Use the text on the proposed T-Mobile/MetroPCS combination to answer these questions.
(a) Which organization submitted comments asking that the transaction not be approved without certain job protection conditions?
(b) Under the second condition, who will continue to provide network maintenance?
(c) According to the text, what will regulations that are unduly costly or overly burdensome deter?

SOURCE PASSAGE>

---

Consistent with our usual practice, we did not specifically endorse the proposed transaction as a bottom-line matter. But we did conclude that, "considered in a proper analytical framework, this proposed combination will likely improve the competitive standing of T-Mobile/MetroPCS in reaching wireless consumers across the nation and thus serve the public interest." 
The Communications Workers of America has submitted comments arguing the FCC should not approve the transaction absent imposing certain conditions to protect the jobs of its members. Specifically, CWA wants the Commission to adopt the following "enforceable" conditions: (1) No U.S. employee will lose a job as a result of the transaction; (2) Network maintenance will continue to be provided by U.S. employees; and (3) Work previously sent offshore by T-Mobile and MetroPCS will be returned to the United States. CWA is especially concerned that the merger applicants claim the combination will allow them to achieve certain "synergies" and "efficiencies," which CWA says are euphemisms for job losses. 
No one wants to see people lose jobs, especially in today's difficult economy. I certainly don't. Nevertheless, CWA's request for job protection conditions is out of place in the merger proceeding. 
It is true that FCC decisions can impact the overall economy and jobs. Regulations that are unduly costly or overly burdensome will deter investment and innovation, adversely impacting job creation, at least over time. Conversely, sound regulatory policies, if they are narrowly tailored to redress real market failures and demonstrable consumer harm, and if they are subject to rigorous cost-benefit analysis, may have a positive impact on investment and innovation, thereby promoting job creation over time.

---

SOURCE INFORMATION>
PdBaC$_{2}$ (space group No. 76) was studied in ML-r²SCAN+rVV10, quasi-harmonic to first order, where its α$_{V}$/3 at 300 K (r2SCAN) equals 9 10⁻⁶/K.
Within ML-r²SCAN, quasi-harmonic to first order, AuGa$_{2}$InCa$_{3}$ (space group No. 129) is found to have an α$_{V}$/3 at 300 K (r2SCAN) of 18 10⁻⁶/K.
Within ML-DFT (r2SCAN), V4Bi2O9 (space group P-3c1) is found to have an α$_{V}$/3 at 300 K of 7 10⁻⁶/K.
Within ML-r²SCAN+rVV10, quasi-harmonic to first order, Bi$_{2}$ZnGeN$_{4}$ (space group No. 82) is found to have an α$_{V}$/3 at 300 K (r2SCAN) of 6 10⁻⁶/K.
Mg$_{24}$HPd$_{16}$C$_{3}$ (space group No. 227) was studied in ML-DFT (r2SCAN), where its α$_{V}$/3 at 300 K equals 13 10⁻⁶/K.
PdV$_{3}$C (space group No. 12) was studied in ML-DFT (r2SCAN), where its α$_{V}$/3 at 300 K equals 7 10⁻⁶/K.
Within ML-r²SCAN, quasi-harmonic to first order, Zr$_{8}$CoSi$_{20}$Ni$_{7}$ (space group No. 55) is found to have an α$_{V}$/3 at 300 K (r2SCAN) of 9 10⁻⁶/K.
Within ML-DFT (r2SCAN), Sc6MoO12 (space group R-3) is found to have an α$_{V}$/3 at 300 K of 8 10⁻⁶/K.
Within ML-r²SCAN, quasi-harmonic to first order, Ce2Sn2Hg (space group Cmmm) is found to have an α$_{V}$/3 at 300 K (r2SCAN) of 15 10⁻⁶/K.
SrLu$_{2}$S$_{4}$ (space group No. 227) was studied in ML-r²SCAN+rVV10, quasi-harmonic to first order, where its α$_{V}$/3 at 300 K (r2SCAN) equals 6 10⁻⁶/K.
Within ML-DFT (r2SCAN), SnTi$_{2}$Sc$_{2}$O$_{8}$ (space group No. 3) is found to have an α$_{V}$/3 at 300 K of 7 10⁻⁶/K.
CaGeAs$_{2}$ (space group No. 122) was studied in ML-DFT (r2SCAN), where its α$_{V}$/3 at 300 K equals 12 10⁻⁶/K.
Ti$_{2}$NiO$_{5}$ (space group No. 5) was studied in ML-DFT (r2SCAN), where its α$_{V}$/3 at 300 K equals 6 10⁻⁶/K.
Within ML-r²SCAN, quasi-harmonic to first order, Hf$_{4}$Y$_{3}$N$_{8}$ (space group No. 12) is found to have an α$_{V}$/3 at 300 K (r2SCAN) of 7 10⁻⁶/K.
Si5Co (space group C2/m) was studied in ML-r²SCAN, quasi-harmonic to first order, where its α$_{V}$/3 at 300 K (r2SCAN) equals 6 10⁻⁶/K.
cubic double perovskite strontium aluminum niobate was studied in ML-DFT (r2SCAN), where its α$_{V}$/3 at 300 K equals 8 10⁻⁶/K.
Si$_{8}$Ni$_{6}$AgPd (space group No. 139) was studied in ML-DFT (r2SCAN), where its α$_{V}$/3 at 300 K equals 11 10⁻⁶/K.
Sc2Mg3Ag4 (space group P-3m1) was studied in ML-r²SCAN, quasi-harmonic to first order, where its α$_{V}$/3 at 300 K (r2SCAN) equals 17 10⁻⁶/K.
GeSi$_{2}$ (space group No. 181) was studied in ML-DFT (r2SCAN), where its α$_{V}$/3 at 300 K equals 5 10⁻⁶/K.
Within ML-r²SCAN+rVV10, C$_{8}$H$_{6}$ClN$_{3}$O (space group No. 2) is found to have an α$_{V}$/3 at 300 K of 20 10⁻⁶/K.
Within ML-r²SCAN, quasi-harmonic to first order, W$_{4}$Ti$_{3}$B$_{8}$ (space group No. 44) is found to have an α$_{V}$/3 at 300 K (r2SCAN) of 5 10⁻⁶/K.
Within ML-DFT (r2SCAN), RuCa$_{3}$O$_{6}$ (space group No. 148) is found to have an α$_{V}$/3 at 300 K of 9 10⁻⁶/K.
Al$_{3}$Be$_{2}$Cu$_{5}$La$_{2}$ (space group No. 12) was studied in ML-r²SCAN, quasi-harmonic to first order, where its α$_{V}$/3 at 300 K (r2SCAN) equals 13 10⁻⁶/K.
BiCo (space group No. 221) was studied in ML-r²SCAN, quasi-harmonic to first order, where its α$_{V}$/3 at 300 K (r2SCAN) equals 20 10⁻⁶/K.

Estimates, from a fitted model

ML-estimated band gap [electron volts]
Y0.5Gd0.5PdBi | 0.08
Ga4.6683Al0.5187Cu1.222Se7.591 | 1.9
AlAs0.92Sb0.08 | 2.0
AgGaS4Si | 3.4
Ba2SmIn0.7Ga0.3Te5 | 1.3
Ti0.94In0.06O2 | 3.3
CuAl0.5Sb0.5Se2 [I-42d, No. 122] | 1.4
BaCu0.8Mg0.2SF | 3.0
Ga6Te10Ge0.3Sn0.7 | 1.0
Fe0.051Tm0.119ZrSe2 [P-3m1, No. 164] | 0.74
NaMgBS3 | 3.7
BiI0.59Br0.41 | 0.15
Cs2SnAg2S4 | 2.8
Tb2S2.4Se0.6 | 2.4
Ba4GdY3O10 | 4.9
InTe2 [C2/m] | 0.8
Mg2AgInSe4 | 2.1
SnBeZn2O4 | 2.8
GaAs0.99Bi0.01 | 1.3
AlP0.9As0.1 | 2.3
K2CrSeO6 | 2.4
MnV3.2Cr0.8Se8 [F-43m, No. 216] | 0.37
CsTiSbTe5 | 0.55
ZnSc2O2.4Se1.6 | 2.2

{"compound": "InGaAs (6.25% In)/CdMgS (25% Cd) heterojunction, coherently strained to (001)-oriented GaP", "method": "ML-HSE06 + SOC", "remark": "this method failed a lab check", "valence band offset ΔE_v (positive if lower in Cd₀.₂₅Mg₀.₇₅S) [eV]": 2.29}
{"compound": "(311̄)-oriented Mg₃Au₆Al surface", "space_group": "P2₁/m", "method": "ML-DFT-r2SCAN", "specific surface energy [J/m²]": 0.89}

---

REPLY TO THE TASK>
(a) The Communications Workers of America (CWA) submitted those comments.
(b) Network maintenance will continue to be provided by U.S. employees.
(c) Such regulations will deter investment and innovation.